The company said it plans to deploy proceeds from the closure and sale of locations into stores that show the most promise for enhanced profitability. It will balance capital-intensive investments for new development as well as remodels to stay competitive and continue to close locations and sell company-run property at certain venues, it said.

Put in straightforward terms, Luby’s said taking short-term focused actions would be a disservice to shareholders over the long-term.

Building the team

In February, Luby’s announced the addition of Twila Day, the former CIO at SYSCO, to its slate of director nominees for the upcoming meeting. This would increase the number of independent directors and bring the total number of female directors to three, or one-third of the board.

Luby’s noted, again, Pappas’ $1 salary and the expectation that he will keep it there until the company’s turnaround efforts bear fruit for Luby’s shareholders.

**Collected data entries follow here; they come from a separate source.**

Calculated properties

According to vdW-DF-cx, Mo2N (I4_1/amd, no. 141) has a density of states within about 0.2 eV of the Fermi level of 0.707 states/eV per atom. At the PBEsol level, Ta2Nb7 (C2/m) (at 2 GPa) shows a density of states within about 0.2 eV of the Fermi level of 1.398 states/eV per atom. According to rev-vdW-DF2, Ca2Ir3As4 (P4mm) (-0.75% uniaxial strain along [001]) (remark: doubtful) has a density of states within about 0.2 eV of the Fermi level of 0.402 states/eV per atom. According to BEEF-vdW, Zr6GeP2 (P-62m) has a density of states within about 0.2 eV of the Fermi level of 0.328 states/eV per atom. According to SOGGA, NiPtAgCuAl4 (Pmm2, no. 25) has a density of states within about 0.2 eV of the Fermi level of 0.269 states/eV per atom. At the r2SCAN level, InAl2C (P6_3/mmc, no. 194) (at 4 GPa) shows a density of states within about 0.2 eV of the Fermi level of 0.117 states/eV per atom. At the rSCAN level, ZrNbTa2Ge2 (P4mm, no. 99) shows a density of states within about 0.2 eV of the Fermi level of 0.406 states/eV per atom. According to r2SCAN, In3S4 (Cmmm, no. 65) (-1% uniaxial strain along [010]) has a density of states within about 0.2 eV of the Fermi level of 0.134 states/eV per atom and a uniaxial stress, positive in tension of -1.037 GPa. According to LDA, TiSe2 (P6_3mc, no. 186) (at 4 GPa) has a density of states within about 0.2 eV of the Fermi level of 0.361 states/eV per atom. According to r2SCAN, RhCo5Ir3 (Imm2, no. 44) has a density of states within about 0.2 eV of the Fermi level of 1.153 states/eV per atom, a spin polarisation near the Fermi level of -32.27 % and a largest spin moment on one atom of 1.956 μB. At the r2SCAN+rVV10 level, Sc2Rh4ZnSn (R-3m, no. 166) shows a density of states within about 0.2 eV of the Fermi level of 0.168 states/eV per atom. At the HSE06 level, Pt4NiCu3 (P4/mmm, no. 123) (+3% uniaxial strain along [100], other dimensions held) shows a density of states within about 0.2 eV of the Fermi level of 0.343 states/eV per atom, a spin polarisation near the Fermi level of -9.81 % and a largest spin moment on one atom of 1.362 μB. According to PBEsol, Y3PdNiCuGa3 (P-6, no. 174) (on the lattice of Y3PdNiCuAl3) has a density of states within about 0.2 eV of the Fermi level of 0.756 states/eV per atom. At the r2SCAN level, Al2VCr2N5 (R3m) (on the lattice of Hf2VCr2N5) (remark: doubtful) shows a density of states within about 0.2 eV of the Fermi level of 0.112 states/eV per atom, a spin polarisation near the Fermi level of -94.81 % and a largest spin moment on one atom of 2.931 μB. According to LDA, BaSn (Cmcm, no. 63) (remark: doubtful) has a density of states within about 0.2 eV of the Fermi level of 0.459 states/eV per atom. According to LDA, Co3Pd (P6_3/mmc, no. 194) (spins ferromagnetic) has a density of states within about 0.2 eV of the Fermi level of 0.748 states/eV per atom, a spin polarisation near the Fermi level of -58.62 % and a largest spin moment on one atom of 1.763 μB. At the vdW-DF level, Sr6In2O (Fm-3m, no. 225) shows a density of states within about 0.2 eV of the Fermi level of 1.206 states/eV per atom. According to r2SCAN, In3RbNa2BiAs (P3m1, no. 156) has a density of states within about 0.2 eV of the Fermi level of 0.143 states/eV per atom. At the HLE17 level, Zr2Ti4GeAs2 (Amm2, no. 38) (+3% biaxial strain in the (001) plane, other dimensions held) shows a density of states within about 0.2 eV of the Fermi level of 0.592 states/eV per atom. At the r2SCAN level, ScInTe2 (P-3m1, no. 164) shows a density of states within about 0.2 eV of the Fermi level of 0.118 states/eV per atom, a shear modulus (Hill average) of 19.01 GPa, a Young's modulus (Hill average) of 47.99 GPa, an elastic constant C11 of 58.47 GPa, an elastic constant C12 of 20.11 GPa and an elastic constant C13 of 21.16 GPa. According to r2SCAN, MnPSiO (Pmc2_1, no. 26) has a density of states within about 0.2 eV of the Fermi level of 0.292 states/eV per atom, a spin polarisation near the Fermi level of -72.20 % and a largest spin moment on one atom of 3.973 μB. According to AM05, Ta3WB3 (R3m, no. 160) (+2.25% uniaxial strain along [0001]) has a density of states within about 0.2 eV of the Fermi level of 0.424 states/eV per atom. At the PBEsol level, Ba2HfNbSe6 (P4/mmm, no. 123) shows a density of states within about 0.2 eV of the Fermi level of 0.309 states/eV per atom. At the HSE12 level, NiAg4 (Immm, no. 71) (on the lattice of AuAg4) shows a density of states within about 0.2 eV of the Fermi level of 0.288 states/eV per atom.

DFT results

PET-MAD-S 1.6 (machine-learned potential) gives ordered MgS0.5Se0.5 (#156) an E_form of -1.57 eV atom⁻¹.
DFT-PBE predicts that GaAl2BP4 (#6) (-2% biaxial strain in the (001) plane) has a longest P–X distance (X = first-shell neighbor) of 2.423 Å and an ε⊥ (normal to the (001) plane) of 1.623 %.
DFT-PBEsol gives In2SbAlN4 (#82) a lowest zone-centre optic mode frequency (negative when imaginary) of 73.79 cm^-1.
DFT-r2SCAN gives TaCu (R-3m) a mean density of states in a window of roughly ±0.2 eV centred on EF of 0.711 states/eV per atom and an average Fermi velocity of 5.613 10⁵ m/s.
DFT-PBEsol gives CuIn4AuSn4 (C2) an E_form of -0.07 eV atom⁻¹.
DFT-HSE06 gives Sc2O2Te (I4/mmm) (+2% uniaxial strain along [001]) a calculated lowest direct bandgap of 2.407 eV.
PET-OMAD-S (machine-learned potential) gives GaAl2Sb2As (P3m1) (+1% biaxial strain in the (10-10) plane) a V/N of 27.1 Å³/atom.
SevenNet-0 (machine-learned potential) predicts that B2NP (R3m) (remark: without LO-TO splitting) has a maximum zone-center phonon frequency (no LO-TO splitting) of 936 cm^-1.
PET-OMat-S (machine-learned potential) gives PbSnS2 (#166) (on the lattice of PbSnSe2) a lowest zone-centre optic mode frequency (negative when imaginary) of -94.87 cm^-1.
PET-OMat-S (machine-learned potential) gives ordered Hf0.75Zr0.25 (#25) (+2.4% biaxial strain in the (010) plane) an E_strained − E_unstrained of 15.35 meV atom⁻¹ and a mean in-plane stress (negative in compression) of 4.397 GPa.
DFT-HSE06 gives TiGe (P63mc) (on the lattice of SnGe) a calculated lowest direct bandgap of 1.212 eV.
DFT-r2SCAN predicts that Au4InSn (R3) has a mean density of states in a window of roughly ±0.2 eV centred on EF of 0.300 states/eV per atom.
In experiments on ReCrO4 (C2/m), the volume is 10.23 Å³/atom (diffraction). DFT-PBE gives ReCrO4 (Immm) a V/N of 10.5 Å³/atom.
DFT-r2SCAN gives Ge3Hf3N8 (#6) (remark: doubtful: it includes the strain energy of another functional's geometry) an E_form of -0.84 eV atom⁻¹.
DFT (LDA) gives GaAlSe3 (R-3) an E_form of -0.68 eV atom⁻¹.
DFT-PBEsol gives ordered Sr0.5Ba0.5Mg2Sb2 (#10) (remark: doubtful) an electron effective mass m* of 0.29 m_e.
PBE0@PBE gives β-Mg2P2O7 (#12) (-0.8% biaxial strain in the (001) plane) a calculated band gap of 8.35 eV.
DFT (LDA) gives ScBiO3 (#9) (remark: doubtful: it includes the strain energy of another functional's geometry) an E_form of -2.56 eV atom⁻¹.
As measured, unstrained Ag2CO3 (monoclinic, P21/m) has a band gap of 2.5 eV. GW (G0W0@PBE) predicts that Ag2CO3 (#11) (-1.6% uniaxial strain along [010]) has a calculated band gap of 1.78 eV.
PET-OMAD-S (machine-learned potential) predicts that ordered TiGeSe0.5S0.5 (#99) has a K0 of 117 GPa.
In experiments on unstrained BaZr0.5Sn0.5O3 (alloy, Pm-3m), the band gap is 4.2 eV (UV-vis diffuse reflectance at room temperature). DFT-PBE predicts that Ba2ZrSnO6 (Pmmm) (on the lattice of Ba2TiSnO6) has a calculated band gap of 2.68 eV.
DFT-PBEsol predicts that MnFe3Ni12 (#123) (+0.8% biaxial strain in the (001) plane) has a V/N of 10.7 Å³/atom.
MACE-MPA-0 (machine-learned potential) gives ordered HfSn0.5Ge0.5O4 (#35) (remark: without LO-TO splitting) a maximum zone-center phonon frequency (no LO-TO splitting) of 756 cm^-1.
PBE0@PBE gives ordered InP0.875As0.125 (#146) (-3.6% uniaxial strain along [0001], other dimensions held) (remark: doubtful: the step to a band edge, which was taken from another method's bands, may not hold here) a calculated lowest direct bandgap of 0.452 eV.
DFT-PBE gives SrMgSe2 (#166) (+1.5% biaxial strain in the (0001) plane) a V/N of 26.3 Å³/atom.
DFT-PBEsol predicts that rocksalt ZrN (+1% uniaxial strain along [001]) has a Fermi-level density of states of 0.331 states/eV per atom, an average Fermi velocity of 10.28 10⁵ m/s, an E_strained − E_unstrained of 1.816 meV atom⁻¹ and an applied uniaxial stress (σ > 0 for tension) of 5.074 GPa.
LAK gives PbGe3 (P3m1) (on the lattice of SnGe3) a mean density of states in a window of roughly ±0.4 eV centred on EF of 0.122 states/eV per atom.
DFT (LDA) predicts that SnTiS2Se2 (#156) (-1% biaxial strain in the (0001) plane) has an E_strained − E_unstrained of 2.213 meV atom⁻¹ and a mean in-plane stress (negative in compression) of -1.530 GPa.
SevenNet-0 (machine-learned potential) gives InGaAlN3 (#8) (remark: without LO-TO splitting) a maximum zone-center phonon frequency (no LO-TO splitting) of 660 cm^-1.
DFT (LDA) predicts that AuIn2Sn2Sb (R3m) has a mean density of states in a window of roughly ±0.2 eV centred on EF of 0.418 states/eV per atom.
DFT-PBE gives LaCu2InO4 (#12) (-1% biaxial strain in the (001) plane) a longest In–X distance (X = first-shell neighbor) of 2.273 Å and an ε⊥ (normal to the (001) plane) of 1.206 %.
Experimentally, Si0.5Ge0.5 (diamond-type random alloy, Fd-3m) has a highest zone-centre phonon of 490 cm⁻¹ (film, 300 K, Raman scattering). GFN1-xTB (tight binding) predicts that ordered Si0.5Ge0.5 (#119) (+3% uniaxial strain along [110], other dimensions held) (remark: without LO-TO splitting) has a maximum zone-center phonon frequency (no LO-TO splitting) of 408 cm^-1.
Calculated properties

Task: estimate the GGA-PBEsol result for SnIn6 [C2/m] (+1.5% equibiaxial strain in (001), other strain components zero) (remark: doubtful).
Answer: strain energy 3.868 meV per atom

Task: estimate the PET-MAD-S 1.6 (machine-learned potential) result for ZnSiN2 [P3m1] (+2% isotropic strain within the (11-20) plane).
Answer: strain energy 9.974 meV per atom and mean in-plane stress σ_∥ (positive = tensile) 7.372 GPa

Q: What does PET-OMat-S (machine-learned potential) give for GeO2 [C2/c] (-0.8% biaxial strain in the (001) plane)?
A: The strain energy is 0.472 meV per atom and the mean in-plane stress σ_∥ (positive = tensile) is -0.582 GPa.

Q: What does MACE-MPA-0 (machine-learned potential) give for FeRb4SbCl12 [P4/mmm] (-3% isotropic strain within the (001) plane)?
A: The strain energy is 3.108 meV per atom and the mean in-plane stress σ_∥ (positive = tensile) is -0.453 GPa.

Q: What does PET-MAD-S 1.6 (machine-learned potential) give for Ga3In2As5 [R3m] (+1% isotropic strain within the (0001) plane)?
A: The strain energy is 1.796 meV per atom and the mean in-plane stress σ_∥ (positive = tensile) is 1.182 GPa.

Task: estimate the PET-MAD-S 1.6 (machine-learned potential) result for Ag3Sb [P-6m2] (+2% biaxial strain in the (0001) plane, other dimensions held).
Answer: strain energy 8.058 meV per atom and mean in-plane stress σ_∥ (positive = tensile) 3.068 GPa

Task: estimate the MEAM (force field) result for Ir (+0.75% isotropic strain within the (111) plane).
Answer: strain energy 3.948 meV per atom and mean in-plane stress σ_∥ (positive = tensile) 5.839 GPa

Q: What does GFN1-xTB (tight binding) give for BAs [P63/mmc] (+3% equibiaxial strain in (0001), other strain components zero)?
A: The strain energy is 47.51 meV per atom and the mean in-plane stress σ_∥ (positive = tensile) is 13.55 GPa.

Q: What does GGA-PBE give for In2GaAs2Sb [P-3m1] (-1.6% biaxial strain in the (0001) plane) (remark: doubtful)?
A: The strain energy is 2.480 meV per atom.

Task: estimate the DFT-LDA result for a sheet of Sn2ZrHfSe8 (+2.4% uniaxial strain along the shortest lattice vector).
Answer: strain energy 3.581 meV per atom and uniaxial stress as force per unit width (positive for tension) 1.228 N/m

Task: estimate the GGA-PBE result for Zr3HfO8 [I-42m] (+2.25% isotropic strain within the (001) plane).
Answer: strain energy 18.25 meV per atom and mean in-plane stress σ_∥ (positive = tensile) 11.15 GPa

Q: What does LAK give for ZnMgO2 [P3m1] (+2% equibiaxial strain in (0001), other strain components zero)?
A: The strain energy is 8.576 meV per atom and the mean in-plane stress σ_∥ (positive = tensile) is 5.742 GPa.

Q: What does rigid-ion Morse (force field) give for GeSi3O8 [C2] (-2.25% biaxial strain in the (001) plane, other dimensions held)?
A: The strain energy is 2.341 meV per atom and the mean in-plane stress σ_∥ (positive = tensile) is -1.211 GPa.

Q: What does r2SCAN+D3(BJ) give for tetradymite-type Sb2SeTe2 [R-3m] (+2.25% isotropic strain within the (0001) plane)?
A: The strain energy is 7.668 meV per atom and the mean in-plane stress σ_∥ (positive = tensile) is 1.776 GPa.

Task: estimate the PET-MAD-S 1.6+D3(BJ) (machine-learned potential) result for NbTaY2O8 [C222] (+2.4% uniaxial deformation along [001]).
Answer: strain energy 2.492 meV per atom and uniaxial stress (+ tensile, − compressive) 2.376 GPa

Task: estimate the MACE-MPA-0 (machine-learned potential) result for Ta2O5 [Cm] ([001]–[010] shear strain: +2.25%).
Answer: strain energy 1.029 meV per atom and tangential stress 1.115 GPa

Task: estimate the rigid-ion Morse (force field) result for TiSi2O6 [C222] (-2.4% isotropic strain within the (100) plane).
Answer: strain energy 9.602 meV per atom and mean in-plane stress σ_∥ (positive = tensile) -4.100 GPa

Q: What does GGA-PBEsol give for SnSi2O6 [C2] (+1.5% uniaxial deformation along [100])?
A: The strain energy is 0.375 meV per atom and the uniaxial stress (+ tensile, − compressive) is 0.601 GPa.

Task: estimate the PET-OMat-S+D3(BJ) (machine-learned potential) result for AlGa3Zn2O8 [R-3m] (+1.5% isotropic strain within the (0001) plane).
Answer: strain energy 5.317 meV per atom and mean in-plane stress σ_∥ (positive = tensile) 5.366 GPa

Q: What does PET-OMat-S (machine-learned potential) give for K2CdSe2O6 [R-3m] (+1% biaxial strain in the (0001) plane, other dimensions held)?
A: The strain energy is 1.338 meV per atom and the mean in-plane stress σ_∥ (positive = tensile) is 1.229 GPa.

Task: estimate the PET-OMat-S (machine-learned potential) result for cubic double perovskite MoNiSr2O6 ([001]–[110] shear strain: +3%).
Answer: strain energy -3.942 meV per atom and tangential stress 2.256 GPa

Q: What does GGA-PBEsol give for K2NiF4-type ZrSr2O4 ([110] axis strained by +1%, remaining dimensions unchanged)?
A: The strain energy is 0.872 meV per atom and the uniaxial stress (+ tensile, − compressive) is 2.031 GPa.

Task: estimate the SevenNet-l3i5 (machine-learned potential) result for CdSnO3 [C2/m] (+2% biaxial strain in the (010) plane, other dimensions held).
Answer: strain energy 7.933 meV per atom and mean in-plane stress σ_∥ (positive = tensile) 4.212 GPa

Q: What does PET-OMAD-S (machine-learned potential) give for PtPd2NiSi4 [Pm] (+1% uniaxial strain along [010])?
A: The strain energy is 0.381 meV per atom and the uniaxial stress (+ tensile, − compressive) is 0.875 GPa.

Some other actions include:

  • All directors at Luby’s are expected to accumulate shares with a market value of at least $100,000 prior to the five-year anniversary of their appointment to the board.
  • In February, Luby’s board unanimously adopted a stockholders rights plan with a 10 percent triggering threshold to protect shareholders from a creeping acquisition of control by the Pappas family without the payment of a control premium.

The rights plan was adopted, the company said, not in response to any takeover bid or in reaction to Bandera or another activist.

Overall, Luby’s said its executive leadership is aligning compensation with its turnaround, which ensures the success of Luby’s is in their best interest.